Dawson can see himself wearing Blue Jays' cleats
By: Mark Staniusz
DUNEDIN, Fla. — For Toronto Blue Jays prospect Shane Dawson, change is good.
Dawson, was drafted by the Jays in the 17th round in 2012. Going into his fifth-year of spring training, some of the practices ushered in by new management have the left-handed pitcher optimistic about the road ahead.
“With the change in front office there have been some things that I have noticed that I really like,” said Dawson. “The 1-on-1 meetings, with goal-setting and planning your season, figuring out what I need to do to stay healthy.
“I really like the atmosphere. I’m excited to see how this year goes.”
Though the Drayton Valley, Alta., native has high praise for the new regime, he respects how the club operated in the past. He simply appreciates what change can often bring to an organization.
“You know a lot of the management that are now gone have been here a million times and they know how they want things done,” Dawson said. “Sometimes it’s nice to get a fresh start with different people within the organization.
“But the people that stayed are the same guys, great coaches.”
In 2013, doctors discovered he was born without an infraspinatus, one of four rotator cuff muscles.
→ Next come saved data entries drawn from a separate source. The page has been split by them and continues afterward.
Hf 2.322 5.419 15.546
Hf 7.921 2.265 15.594
O 1.349 8.689 15.564
O 9.648 3.583 15.704
O 6.417 8.535 15.755
O 3.622 3.883 15.977
O 3.964 9.643 16.045
Hf 4.984 0.666 16.203
O 5.897 2.632 16.192
O 9.284 6.482 16.183
Hf 7.32 6.854 16.478
O 3.374 7.064 16.546
Hf 8.111 10.083 16.483
O 9.089 0.871 16.6
O 0.844 2.331 16.691
O 5.768 5.459 16.694
O 10.093 9.351 16.844
Hf 9.408 4.691 17.34
O 1.629 4.984 17.366
Hf 0.002 0.699 17.494
O 7.994 3.235 17.492
Hf 2.198 8.438 17.453
O 6.278 10.727 17.48
O 3.678 1.154 17.619
O 1.629 10.426 17.613
Hf 2.548 3.068 17.678
O 7.885 8.363 17.746
Hf 6.227 4.044 18.011
O 0.603 7.422 18.079
O 7.711 5.64 18.234
O 4.403 3.436 18.536
O 10.579 4.416 18.846
Hf 9.919 8.598 18.808
O 8.521 10.367 18.796
O 1.474 1.575 19.007
O 10.032 1.594 19.06
Hf 6.588 9.67 19.133
O 3.076 9.046 19.194
O 5.834 7.836 19.298
Hf 2.945 0.137 19.396
Hf 1.193 5.774 19.397
O 3.111 6.297 19.5
O 2.132 3.843 19.621
O 9.03 7.231 19.917
O 4.965 10.647 19.927
O 6.136 4.48 20.056
O 10.616 9.915 20.127
Hf 0.234 2.889 20.174
Hf 7.146 6.409 20.239
Hf 8.912 0.61 20.444
Hf 4.12 3.632 20.525
Hf 4.024 7.666 20.469
O 7.204 1.792 20.595
O 0.493 7.386 20.596
O 3.707 1.665 20.751
O 7.217 10.232 21.043
O 0.306 4.87 21.19
O 1.959 10.736 21.222
O 8.446 5.116 21.255
O 9.574 2.471 21.379
O 5.47 6.675 21.456
Hf 5.638 0.752 21.554
Hf 0.872 9.07 21.688
Hf 7.468 3.484 21.847
Hf 9.913 6.504 21.838
O 3.205 4.694 21.948
O 1.095 2.427 22.004
O 7.795 7.565 22.004
O 2.785 8.06 21.993
O 5.384 2.836 22.14
O 9.365 0.085 22.353
O 10.029 8.503 22.588
O 4.264 10.909 22.736
Hf 2.473 1.038 22.838
Hf 8.073 9.535 22.886
Hf 1.338 4.408 23.02
O 6.452 4.803 23.145
O 0.702 6.449 23.159
Hf 10.231 1.76 23.317
Hf 6.435 6.826 23.364
O 6.797 0.342 23.498
O 8.218 2.813 23.552
Hf 4.446 4.388 23.604
O 6.165 8.855 23.619
O 2.997 2.812 23.796
O 1.171 9.033 23.78
O 0.819 0.581 23.865
O 9.287 6.249 23.882
O 4.524 6.441 23.878
O 10.781 3.623 24.015
Hf 2.615 7.302 23.962
O 2.512 5.208 24.503
Hf 5.024 10.286 24.54
Hf 10.489 7.854 24.66
O 8.602 8.979 24.772
O 3.148 0.423 24.857
O 3.526 8.883 24.94
O 9.331 1.107 25.031
Hf 7.405 1.767 25.1
In 9.408 4.721 25.31
O 6.916 6.555 25.346
O 5.032 3.82 25.464
Hf 1.746 10.113 25.512
O 5.488 1.073 25.596
O 1.29 7.351 25.577
In 3.563 2.229 25.864
O 7.772 3.675 26.215
O 10.871 9.495 26.21

C 13.377 7.229 2.763
C 18.722 7.253 2.85
C 24.042 7.283 2.82
Si 15.155 7.864 2.811
Si 20.495 7.881 2.845
Si 25.82 7.901 2.777
C 15.146 9.756 2.807
C 20.487 9.768 2.829
C 25.816 9.777 2.759
Si 16.926 10.393 2.828
Si 22.264 10.401 2.809
C 11.57 12.298 2.773
C 16.932 12.288 2.841
C 22.268 12.289 2.809
Si 15.153 12.915 2.831
Si 20.495 12.914 2.838
C 25.961 -0.28 2.92
C 11.607 2.135 2.888
C 22.354 2.229 2.924
Si 15.238 2.822 2.944
Si 20.578 2.845 2.947
C 15.191 4.712 2.865
C 20.527 4.734 2.89
Si 18.747 5.358 2.887
C 15.18 14.804 2.864
C 20.517 14.799 2.869
Si 18.749 15.435 2.888
C 18.795 17.327 2.946
Si 22.441 0.332 3.034
C 17.036 2.205 2.969
C 15.403 -0.335 3.129
C 20.692 -0.313 3.086
Si 17.149 0.309 3.085
C 19.048 -2.836 3.239
Si 20.814 -2.2 3.211
C 17.269 -17.958 3.273
Si 20.836 -17.335 3.272
C 20.89 -15.443 3.332
Si 19.116 -14.815 3.345
C 15.564 -5.378 3.346
C 20.895 -5.356 3.321
Si 19.105 -4.73 3.308
C 13.743 -2.869 3.333
C 24.436 -2.798 3.259
Si 15.492 -2.223 3.258
Si 26.221 -2.114 3.261
Si 11.79 0.256 3.292
C 15.553 -15.436 3.37
C 13.81 -12.906 3.449
C 19.146 -12.915 3.38
C 24.504 -12.924 3.402
Si 15.589 -12.294 3.41
Si 20.93 -12.294 3.379
C 15.594 -10.405 3.404
C 20.934 -10.399 3.385
Si 17.371 -9.776 3.383
Si 22.716 -9.765 3.405
C 12.034 -7.894 3.434
C 17.363 -7.881 3.362
C 22.705 -7.863 3.396
Si 15.584 -7.264 3.377
Si 20.919 -7.246 3.363
C 26.282 -5.299 3.435
Si 13.784 -4.759 3.384
Si 24.477 -4.692 3.355
C 10.258 -10.39 3.507
C 26.29 -10.403 3.465
Si 12.039 -9.777 3.455
Si 28.071 -9.767 3.531
Si 10.253 -7.288 3.485
Si 26.286 -7.209 3.47
C 10.248 -5.417 3.491
C 28.067 -7.856 3.555
Si 8.476 -4.791 3.583
Si 29.897 -4.701 3.631
C 8.475 -2.919 3.643
Si 10.229 -2.315 3.596
C 31.675 -5.355 3.678
C 3.22 -2.847 3.735
C 29.944 -2.813 3.701
Si 4.998 -2.219 3.717
Si 31.753 -2.186 3.781
C 5.082 -0.328 3.787
Si 3.327 0.315 3.831
Si 8.591 0.265 3.835
C 31.878 -0.296 3.94
Si 35.424 0.322 3.919
C 3.428 2.201 3.946
Si 30.115 0.336 4.031
Si 7.033 2.803 4.02
Si 33.737 2.842 4.045
Si 5.3 5.34 4.047
C 8.813 2.139 4.08
C 30.194 2.233 4.117
C 7.084 4.696 4.078
Si 7.114 7.86 4.126
C 10.217 -0.506 4.155
H 27.598 0.566 4.249
Si 28.464 2.938 4.226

It turns out he could pitch without it.
In 2015, playing for the class-A Lansing Lugnuts, Dawson was named a Midwest League All-Star and was selected to represent Canada in the Pan American Games where he won a gold medal.
Most Canadians were enthralled by the Jays’ playoff success this past fall, but being a part of the organization made the 6-foot-1 Dawson watch with extra attention.
He has a tradition of traveling each off-season, and this past year he made an effort to include watching the post-season run while on the road through British Columbia.
“If they were playing when I was on the road we would stop at a bar. Seeing guys I used to go to spring training with, seeing them on television going for the American League Championship Series, it’s really exciting,” Dawson said.
“You get into a habit of seeing yourself in their shoes.”